KRASNOYARSK, RUSSIA--Grace Church rests on a high hill on the north bank of the Yenisey River, above the iridescent fog that rolls over the cold, black waters on winter mornings. Built with American money and Russian hands, the Baptist church is a marriage of Protestant austerity and Slavic tradition, a sober, gray edifice with a single onion dome and cavernous insides painted in a sort of wedding-cake motif--peach and rose walls stenciled with flowery peasant artistry and Bible Scripture.

The church's cornerstone was laid not long after the fall of the Soviet Union, a time when thousands of American missionaries flooded into the void left by seven decades of godless communism. And Russians, fascinated by what had been forbidden for so long, welcomed these foreigners with open arms. "There was an initial deep curiosity in anything that was western, especially literature, so distributing free Bibles was extremely easy," recalls Chad Wiebe, a Mennonite pastor who grew up on a hog and cattle farm outside Wichita, Kan. "It was enough to say something was free, and they would line up."

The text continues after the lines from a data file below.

Computed values

HSE06+SOC run on ZrAlCuS₄ (Imma), electron transport finished: highest power factor over relaxation time (with a coefficient of at least 100 microvolt per K, 300 K) = 2.5 ×10¹⁰ W/(m K² s), highest power factor over relaxation time (with a coefficient of at least 100 microvolt per K, 600 K) = 8.9 ×10¹⁰ W/(m K² s), highest power factor over relaxation time (with a coefficient of at least 100 microvolt per K, 900 K) = 20 ×10¹⁰ W/(m K² s)
r2SCAN+rVV10 run on Ba₂GeTe₂S₂ (P2₁/m), temp. 600 K finished: cubic forces at classical thermal displacements percent of harmonic = 28, four phonon percent of heat carrying phonons scattering = 17, tunnelling percent of conductivity = 19
r²SCAN run on K₂VO₆P (P2₁/c) finished: rms displacement along one axis at 298 K (K) = 0.165 Å, rms displacement along one axis at 298 K (V) = 0.119 Å, rms displacement along one axis at 298 K (P) = 0.115 Å, rms displacement along one axis at 298 K (O) = 0.149 Å
r²SCAN run on MoZnBa₂N₄ (Pmmn) (remark: without LO-TO splitting) finished: highest zone-center phonon frequency = 913 cm⁻¹
r²SCAN run on parkerite-type Bi₂Ni₃Se₂ finished: states at Fermi level with spin-orbit coupling = 0.40 per eV per atom
r²SCAN run on ordered Ba₀.₇₅Ca₀.₂₅O (Amm2) finished: nearest neighbours (Ca–O) = 2.24 Å, nearest neighbours (Ba–O) = 2.66 Å
r²SCAN run on CaY4S7 (Cm) finished: mean longitudinal polar phonon = 30 meV
r²SCAN run on RbEuS₂O₈ (C2/c), temp. 600 K finished: median free path (heat carriers) = 4.8 nm, median speed (heat carriers) = 1.9 km/s, median lifetime (heat carriers) = 2.5 ps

r²SCAN gives AgZnVO4 (I-4) a calculated energy band gap of 2.49 eV.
Calculated properties

crystal & space group & method & volume-normalised absorption cross-section of a small spherical particle in water over 400–700 nm [μm²/μm³] & volume-normalised absorption cross-section of a small spherical particle in water over 700–1350 nm [μm²/μm³] \\
\hline
Ti$_{4}$CAs$_{2}$P & P$\bar{3}$m1 & DFT (r2SCAN) & 14 & 5.0 \\
Ca$_{4}$PtIn & C2/c & DFT (r2SCAN) & 40 & 6.4 \\
Ti3Si & P63/mmc & DFT (r2SCAN) & 15 & 4.9 \\
Sr$_{2}$MgPt$_{4}$Zn$_{3}$ & P$\bar{4}$m2 & DFT (r2SCAN) & 22 & 4.9 \\
LaSeS & I4/mmm & DFT (r2SCAN) & 27 & 4.2 \\
HfCoIn & Cmcm & DFT (r2SCAN) & 13 & 5.3 \\
Ba$_{2}$Rh$_{5}$Sb$_{4}$ & Fmmm & DFT (r2SCAN) & 20 & 7.4 \\
InGa$_{3}$Al & C2/m & DFT (r2SCAN) & 4.5 & 1.4 \\
La$_{2}$SnBi$_{6}$ & C2/m & r2SCAN+rVV10 & 13 & 3.9 \\
TlRhPaS$_{3}$ & Cmcm & DFT (r2SCAN) & 10 & 4.7 \\
Sr$_{2}$MgPtO$_{6}$ & R$\bar{3}$ & DFT (r2SCAN) & 7.8 & 18 \\
CaGa$_{5}$ & Immm & DFT (r2SCAN) & 8.1 & 2.5 \\
ZrVAl$_{6}$ & P4/mmm & DFT (r2SCAN) & 8.3 & 3.6 \\
La$_{2}$CuN$_{2}$ & I4/mmm & DFT (r2SCAN) & 12 & 19 \\
V$_{6}$IrAl & Amm2 & DFT (r2SCAN) & 9.8 & 2.8 \\
Ba$_{4}$Rh$_{3}$NbO$_{12}$ & R$\bar{3}$m & DFT (r2SCAN) & 1.7 & 5.6 \\
LaYAu4 & C2/m & DFT (r2SCAN) & 20 & 7.3 \\
HfZr2NiAu2Al3 & Amm2 & DFT (r2SCAN) & 14 & 4.8 \\
ErTiGe & P4/nmm & DFT (r2SCAN) & 14 & 5.5 \\
Na4P3 & Cmcm & DFT (r2SCAN) & 5.2 & 11 \\
La$_{2}$Pd$_{2}$Te & P4/mbm & r2SCAN+rVV10 & 16 & 5.5 \\
Mg$_{6}$AuGa$_{2}$ & P$\bar{6}$2m & DFT (r2SCAN) & 9.1 & 2.7 \\
CaRuGa & P4/nmm & DFT (r2SCAN) & 15 & 6.1 \\
Mg$_{2}$Ni$_{3}$Ge & R$\bar{3}$m & DFT (r2SCAN) & 20 & 4.2 \\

DFT results

crystal  symmetry  method  result
Tl2InUTe4  P2/m  r2SCAN+rVV10  nearest neighbours (In–Te) 3.03 Å; nearest neighbours (U–Te) 3.09 Å; nearest neighbours (Tl–Te) 3.39 Å
TiNb₆Mo₂  C2/m  r2SCAN meta-GGA  field gradient Vzz (Ti) -1.15 ×10²¹ V/m²; field gradient's asymmetry (Ti) 0.23; quadrupole coupling size (Ti) 6.85 MHz; highest NQR line (Ti) 1.46 MHz; field gradient Vzz (Mo) 1.49 ×10²¹ V/m²; field gradient's asymmetry (Mo) 0.49
LaRu₂PdGa₄  R3̄m  r2SCAN meta-GGA  wavelength (dip in reflectance) 400 nm; reflectance (dip in reflectance) 44 %
Sr₁₃Mn₈O₃₀  P1̄  r2SCAN+U shifted to the HSE06 gap  refractive index at 589 nm (at 21° from b) 1.78; refractive index at 589 nm (at 34° from a) 2.04; refractive index at 589 nm (at 26° from c) 2.15
Ni₃Cu₄Zn₂  C2/m  r2SCAN meta-GGA  interband ε2 (0.5 eV) 48; interband ε2 (0.75 eV) 27; interband ε2 (1 eV) 24; interband ε2 (1.25 eV) 21; interband ε2 (1.5 eV) 20; interband ε2 (2 eV) 16
NaAm₂S₃  Immm  r2SCAN meta-GGA  magnetisation 1.05 T; spin polarisation at Fermi level 100 %
ScCuZn₁₁  C2/m  r2SCAN meta-GGA  quadrupole coupling size (Cu) 4.74 MHz; highest NQR line (Cu) 2.38 MHz
Nb3Ru  P4/mmm  r2SCAN meta-GGA  mean Bader charge (Nb) 0.47 e; mean Bader charge (Ru) -1.41 e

But despite the initial enthusiasm, any hopes of sparking a Protestant-style spiritual revival soon faded as missionaries increasingly found their message falling on deaf ears. Their bootstrap ethos and self-determination didn't meld in this nation of fatalists and dictators. Then again, some Russians simply couldn't bring themselves to believe in God; for others, the Russian Orthodox Church, for centuries synonymous with Russian national identity, would always be the only rightful church in Russia. Faced with a harsh climate and dashed hopes, most of the missionaries went home.

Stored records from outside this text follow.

Simulation summary

| Compound | Symmetry | System | Theory | Closest separation of the N atom pair [angstrom] |
|---|---|---|---|---|
| Cd2Sn4Zn2O7N | P1, triclinic | close dopant pair | r²SCAN+D3(BJ) | 3.066 |
| Sr2In4O7N | Pma2 | middle pair | r²SCAN | 3.410 |
| ScAg3As2O7N | P1, triclinic | dopant pair: middle | HSE | 2.960 |
| Mg2Ac4Ni2O11N | P4/mmm, tetragonal | dopant pair: middle | r²SCAN | 3.656 |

Q: What does r2SCAN, harmonic give for PtYGe in P-6m2, #187?
A: The lowest zone-center optical phonon frequency from r2SCAN (imaginary modes shown as negative) is 62 cm^-1, the maximum Γ-point phonon frequency ω_max (r²SCAN, no non-analytic term correction) is 211 cm^-1, the r2SCAN minimum phonon frequency ω_min over cell-doubling modes (< 0 if imaginary) is -52 cm^-1, the softest unstable phonon frequency calculated with the r2SCAN functional (negative, or 0 if there is none) is -52 cm^-1 and the phonon cutoff frequency from r2SCAN is 245 cm^-1.

Task: estimate the DFT-r2SCAN result for ZnTi in Fd-3m, #227.
Answer: maximum local magnetic moment 1.50 Bohr magnetons, saturation magnetization 0.72 T, absolute DOS spin polarization at EF 58 % and energy change from FM to the most stable non-FM ordering 174 meV per magnetic atom

Q: What does DFT-r2SCAN give for CrCuK2F6 in Fm-3m, #225?
A: The theoretical density is 3.77 g/cc, the energy above the lowest-energy combination of other phases is 45 meV atom⁻¹ and the cohesive energy is 4.19 eV/atom.

Task: estimate the r2SCAN+rVV10 result for NiNbSe3 in C2/m (remark: the magnetic order is undecided).
Answer: magnetic moment 0.0 μ_B/atom

Q: What does DFT-PBE give for Os3PrB2 in P6/mmm, #191?
A: The modulus of elasticity in shear is 120 GPa and the elastic modulus is 311 GPa.

Task: estimate the DFT-r2SCAN result for Sm4Cs2O7 in R32, #155 (remark: 4f moments left out).
Answer: magnetic moment 0.0 μ_B/atom

Task: estimate the r2SCAN+D4 result for cinnabar-type HgSe.
Answer: ΔEf -0.3 eV/atom
Experimentally, HgSe (α, F-43m) has a formation enthalpy of -60 kJ/mol, or -0.311 eV/atom (298.15 K, third-law evaluation, gas flow vapour pressure).

Q: What does DFT-PBE give for K2TiTeO6 in Fm-3m?
A: The magnetic moment is 0.0 μ_B/atom.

DFT results

1. NaLiCoSnO4 in P2/m: PBEsol (remark: doubtful: the cell and its end members may not have kept one structure) mixing energy relative to Na2CoSnO4 and Li2CoSnO4 in the P2/m structure 30.80 meV/atom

First-principles data

r2SCAN+rVV10 with HSE06 band edges run on I4/mmm Rb2HgO2(001) on Fd-3m Ge(110), fit 4 finished: valence offset (film less substrate) = -0.864 eV, conduction offset (film less substrate) = 1.86 eV
r2SCAN+rVV10 with HSE06 band edges run on P-3m1 Ba5Ta4O15(0001) on Fd-3m MgRh2O4(111) finished: valence offset (film less substrate) = -2.16 eV, conduction offset (film less substrate) = -0.925 eV
r2SCAN+rVV10 with HSE06 band edges run on rhombohedral Y6WO12(11-20) on top of rhombohedral In6WO12(11-20) finished: valence offset (film less substrate) = 0.521 eV, conduction offset (film less substrate) = 1.22 eV
r2SCAN+rVV10 with HSE06 band edges run on F-43m AlSb(110) on C2221 BaNb2O6(010) finished: valence offset (film less substrate) = 3.95 eV, conduction offset (film less substrate) = 1.17 eV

- orthorhombic ordered SnSe₀.₂S₀.₈ (Cmc2₁): DFT (r2SCAN) formation energy -0.47 eV/atom
- tetragonal MoTc₂Si (P4/mmm): DFT-PBEsol formation energy -0.23 eV/atom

Most, but not all. Several hundred families stayed behind, as others came and went, scattering over the vast Siberian steppe, which spans eight time zones from west of the Ural Mountains to the shores of the Pacific in the east. In the bleak expanse, they struggled to build their congregations, gathering to pray where they could--in schools and apartments and garages. They searched for congregants in alleyways littered with dirty heroin needles and bus stations crammed with the poor, inviting into their budding churches those members of society left behind in the new order--the elderly, drug-addicted, and sick. "Our job is to sow the seed and get the message out," says Ron Winkler, an evangelical Christian who moved his family from California to Krasnoyarsk two years ago. "It's God's job to bring in the harvest."

Even so, the missionaries would need helping hands. In 1994, Wiebe was dispatched by a mission organization called SEND International to establish the Krasnoyarsk Bible Institute on the second floor of Grace Church. He knew it would be tough-going and slow, but Wiebe believed he had found his life's calling, and he soon met a Ukrainian translator named Leanna, got married, and bought an apartment in an old, Soviet-era housing block. "There are frustrations, there are days that feel like there isn't a response that there was in the earlier days," says Wiebe, as his three blond daughters flit in and out of the Wiebes' modest living room. "[But] we're here because we continue to feel that we're making a difference."